My wife and I became very troubled that what we thought would be a simple thing was actually very complicated.  We returned the equipment for a refund. The company we purchased from is CHP Consultants.  They were simply fantastic in helping us get our equipment, and furthered their exceptional service by accepting the equipment back for a full refund.

Now that the first attempt has been abandoned, I have been left to decide how to proceed.  I need what so many other people need; radiation detection equipment that is inexpensive, portable, available and easy to use.  I have found part of what is needed. Thanks to David and his Tokyo Kids & Radiation work. 

In order to test radiation and know what you are looking at, you need to have what is called a Multi Channel Analyzer. Otherwise, you can only know radiation exists, not what kind or what element it originates from.  The best, least expensive unit you can find is the Gamma Spectacular GS-1100A. This unit sells for only $249.--! It connects to your PC or to your laptop if you want a portable solution.  The price is great! So what is the catch?  The catch is, this unit does not work without a Scintillation detector.  And the scintillation detectors can run you up thousands of dollars. Especially if you buy from the three big vendors listed above.  Also, there are many types of scintillation probes with different sensitivity ratings. 

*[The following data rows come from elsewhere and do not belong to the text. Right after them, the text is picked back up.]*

O 0.59 -4.774 -10.839
O 6.116 -4.775 -10.817
O 3.904 -3.461 -10.793
O 0.848 -1.593 -10.836
O 0.504 1.592 -10.788
O 6.067 1.591 -10.805
O 0.848 4.774 -10.836
O 3.862 0.278 -10.644
O 3.863 2.905 -10.647
Si 4.62 -4.775 -10.113
Si 4.611 1.592 -10.012
Ca 3.062 -7.926 -9.714
Ca 3.061 -1.624 -9.714
Mg 0.013 -6.35 -9.621
Mg 11.056 -6.376 -9.604
Mg 0.013 -3.199 -9.621
Mg 11.056 -3.173 -9.603
Ca 8.031 1.591 -9.569
Si 6.433 -8.071 -9.252
Ca 7.964 -4.774 -9.276
Si 6.433 -1.478 -9.252
O 7.27 -6.817 -8.685
O 7.269 -2.732 -8.684
O 7.128 -9.369 -8.531
O 4.596 -4.774 -8.507
O 7.128 -0.181 -8.531
O 10.247 -11.14 -8.403
O 4.988 -7.965 -8.449
O 10.521 -7.99 -8.41
O 10.283 -4.774 -8.389
O 4.988 -1.584 -8.449
O 10.522 -1.56 -8.409
O 4.668 1.593 -8.394
O 1.638 -2.925 -8.295
O 1.618 -0.304 -8.3
O 1.619 3.486 -8.3
Si 0.894 -1.616 -7.634
Mg 5.686 -6.312 -7.35
Mg 5.686 -3.237 -7.349
Ca 2.483 1.591 -7.339
Ca 2.563 -4.776 -7.247
Mg 5.541 0 -7.204
Ca 8.6 -7.951 -7.126
Ca 8.601 -1.599 -7.126
O 6.834 -4.775 -6.926
Si 10.257 -4.775 -6.773
O 9.554 -6.106 -6.122
O 9.554 -3.444 -6.122
O 0.86 -1.624 -6.015
O 6.428 -1.569 -6.014
O 0.631 1.59 -5.995
O 4.101 -6.083 -5.942
O 4.096 -3.463 -5.944
O 3.909 0.279 -5.893
As 4.984 -4.771 -5.075
Ca 7.927 -4.775 -4.959
Ca 3.073 -1.639 -4.933
Mg 0.011 -0.002 -4.795
Si 6.436 -1.609 -4.395
O 7.143 -2.934 -3.738
O 10.503 -7.96 -3.588
O 10.277 -4.774 -3.604
O 4.961 -1.598 -3.635
O 1.604 -2.912 -3.494
O 1.632 -0.306 -3.505
O 4.398 -4.775 -3.403
Si 0.884 -1.599 -2.827
Mg 5.474 -3.196 -2.388
Si 10.213 -4.775 -1.993
O 9.485 -6.082 -1.314
C 27.198 -2.731 11.052
Si 9.364 -9.776 11.206
C 9.362 -7.897 11.191
C 25.388 -7.846 11.153
Si 11.155 -4.852 11.161
Si 7.585 -7.285 11.253
Si 28.965 -7.224 11.268
C 7.585 -5.414 11.275
C 28.973 -5.321 11.285
Si 5.825 -4.759 11.337
Si 32.582 -4.723 11.392
C 5.837 -2.872 11.397
Si 7.593 -2.255 11.35
Si 29.022 -2.148 11.378
C 32.636 -2.828 11.459
Si 2.353 -2.209 11.451
Si 34.433 -2.201 11.499
C 7.614 -0.363 11.458
C 2.436 -0.313 11.53
Si 5.929 0.302 11.529
C 34.526 -0.306 11.597
Si 0.673 0.318 11.551
Si 32.773 0.331 11.627
C 29.162 -0.262 11.671
C 6.101 2.188 11.684
C 32.848 2.22 11.729
Si 4.333 2.832 11.668
C 4.388 4.721 11.723
Si 9.798 2.743 11.843
Si 31.096 2.863 11.796
C 31.126 4.751 11.846
Si 8.002 5.312 11.794
C 8.008 7.224 11.82
C 27.591 2.372 11.933
C 9.797 4.656 11.86
Si 29.371 5.42 11.918
C 29.377 7.295 11.932
Si 9.793 7.851 11.888
C 9.787 9.757 11.914
C 10.239 -0.507 12.002
C 25.822 4.797 12.032
Si 13.394 5.329 12.038
C 13.374 7.231 11.996
Si 15.154 7.867 12.045
Si 25.817 7.902 12.008
C 15.143 9.76 12.04
C 25.815 9.776 11.99
Si 11.569 10.394 11.979
Si 22.262 10.402 12.042
C 11.569 12.301 12.006
C 22.268 12.291 12.044
C 11.641 2.168 12.107
Si 25.837 2.928 12.054
C 15.191 4.716 12.103
C 20.529 4.736 12.126
Si 18.747 5.361 12.123
Si 24.051 5.4 12.077
C 18.721 7.256 12.083
C 24.041 7.283 12.053
Si 20.494 7.884 12.079
C 20.486 9.77 12.063
Si 16.925 10.395 12.062
C 16.931 12.291 12.076
Si 15.152 12.916 12.064
Si 20.495 12.915 12.072
C 15.178 14.807 12.096
C 20.517 14.802 12.104
Si 18.749 15.437 12.122
C 25.948 -0.285 12.201
C 17.038 2.208 12.211
C 22.361 2.23 12.162
Si 15.239 2.827 12.185
Si 20.58 2.847 12.184
C 18.797 17.331 12.18
C 20.709 -0.311 12.32
Si 11.885 0.296 12.306
Si 17.15 0.313 12.338
Si 22.459 0.335 12.268
Si 27.59 0.553 12.297

Relaxed structures: amorphous SiO2/HfO2 with an oxide layer of 75% Na and 25% La

Each slab has the added oxide between SiO2 below and HfO2 above. Learned potentials melted, quenched and relaxed it. DFT then relaxed only its middle, for up to 12 steps.

A slab (Hf24La2Na6O102Si24), relaxed in r2SCAN:
158
Lattice="10.5 0 0 0 10.5 0 0 0 29" pbc="T T F"
O 6.786 10.088 5.46
O 1.712 0.873 5.588
O 9.535 0.22 5.665
O 4.285 0.281 5.653
O 4.627 8.132 5.719
O 7.779 2.079 6.019
O 3.583 2.873 6.012
O 4.343 5.45 5.967
O 2.183 6.984 6.034
Si 5.308 9.598 6.07
Si 8.001 0.454 6.198
Si 3.167 1.306 6.22
O 9.868 6.897 6.344
Si 0.483 0.132 6.4
Si 3.774 6.914 6.431
O 8.024 4.979 6.611
O 0.832 9.074 6.673
Si 4.42 4.039 6.794
Si 0.841 7.464 6.822
Si 7.532 3.424 6.943
O 5.934 3.531 7.001
Si 8.569 6.41 7.233
O 7.524 7.674 7.475
O 5.565 9.463 7.667
O 7.997 10.326 7.727
O 0.487 0.898 7.846
O 3.092 1.121 7.826
O 3.866 6.94 8.075
Si 7.041 9.083 8.229
O 8.294 2.97 8.294
O 3.903 4.361 8.309
O 1.005 6.893 8.346
O 9.058 6.115 8.744
Si 1.804 0.98 8.791
O 1.706 2.6 9.205
Si 3.947 5.738 9.182
Si 10.488 6.259 9.478
Na 4.181 8.522 9.607
O 0.241 4.695 9.747
O 6.91 1.066 9.791
Si 7.771 2.452 9.787
O 6.913 8.956 9.806
O 2.414 0.324 10.137
Si 1.587 3.895 10.126
O 2.668 5.159 10.149
O 4.932 6.373 10.225
O 6.756 3.597 10.368
O 4.812 10.281 10.651
Si 6.455 10.282 10.696
O 10.454 7.18 10.799
O 8.934 2.145 10.908
Na 6.963 6.024 11.135
Si 3.698 0.872 11.16
O 4.558 2.291 11.152
O 1.393 3.284 11.62
Si 5.818 3.243 11.725
Na 3.671 5.781 12.23
O 6.934 10.058 12.157
Si 10.094 6.872 12.411
Si 8.597 2.065 12.537
O 5.434 4.546 12.496
O 3.129 0.683 12.611
O 6.956 2.372 12.621
O 0.406 5.467 12.629
O 8.555 6.77 12.691
Si 0.552 3.905 12.848
O 9.593 3.259 13.136
O 0.486 7.877 13.379
O 8.845 0.877 13.57
O 1.553 3.658 14.112
La 6.594 0.175 14.316
O 2.846 8.877 14.263
O 2.366 6.252 14.422
Na 7.094 6.402 14.398
Si 1.703 7.787 14.492
La 2.745 0.614 14.776
O 4.789 1.98 14.917
Si 2.157 4.791 15.135
Na 9.441 2.33 15.433
O 3.58 4.224 15.636
O 6.957 8.565 15.602
Na 9.632 9.671 15.642
Si 4.949 3.334 15.788
O 6.18 4.428 15.793
O 7.402 1.364 16.006
O 1.044 8.131 15.958
O 0.906 1.122 16.151
O 1.068 4.913 16.301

What is the best Radiation Scintillation probe to have? As many people and experts I have spoken to, the best detection is Germanium, but that is far too expensive and the cost is liquid. Literally, Germanium detectors require liquid nitrogen for cooling. They are a semiconducting radiation detector. For more information, check out Ortec's description. Short of this, the next best thing is Sodium Iodide (NaI) crystal Scintillation. 

These NaI scintillation probes come in various sizes.  The most common sizes are 1 inch, 2 inch and 3 inch. but they can be sizes in between as well.  What is the best one to get?  Well, as the size increases, so does the price; by a lot!  A good NaI scintillation probe could run you $400 USD to $5k USD, depending on where and who you buy it from and what size. The most commonly used and accurate for the price size is a 2x2 (2-inch) NaI scintillation probe.  So now that you know, don't you just want to go out and buy one?  Well, good luck!  They are on back order for months.  You can buy one now, if you are willing to pay the two to three times market value that companies like Ludlum are charging.  If you want a decently priced one, better put your name on the waiting list now.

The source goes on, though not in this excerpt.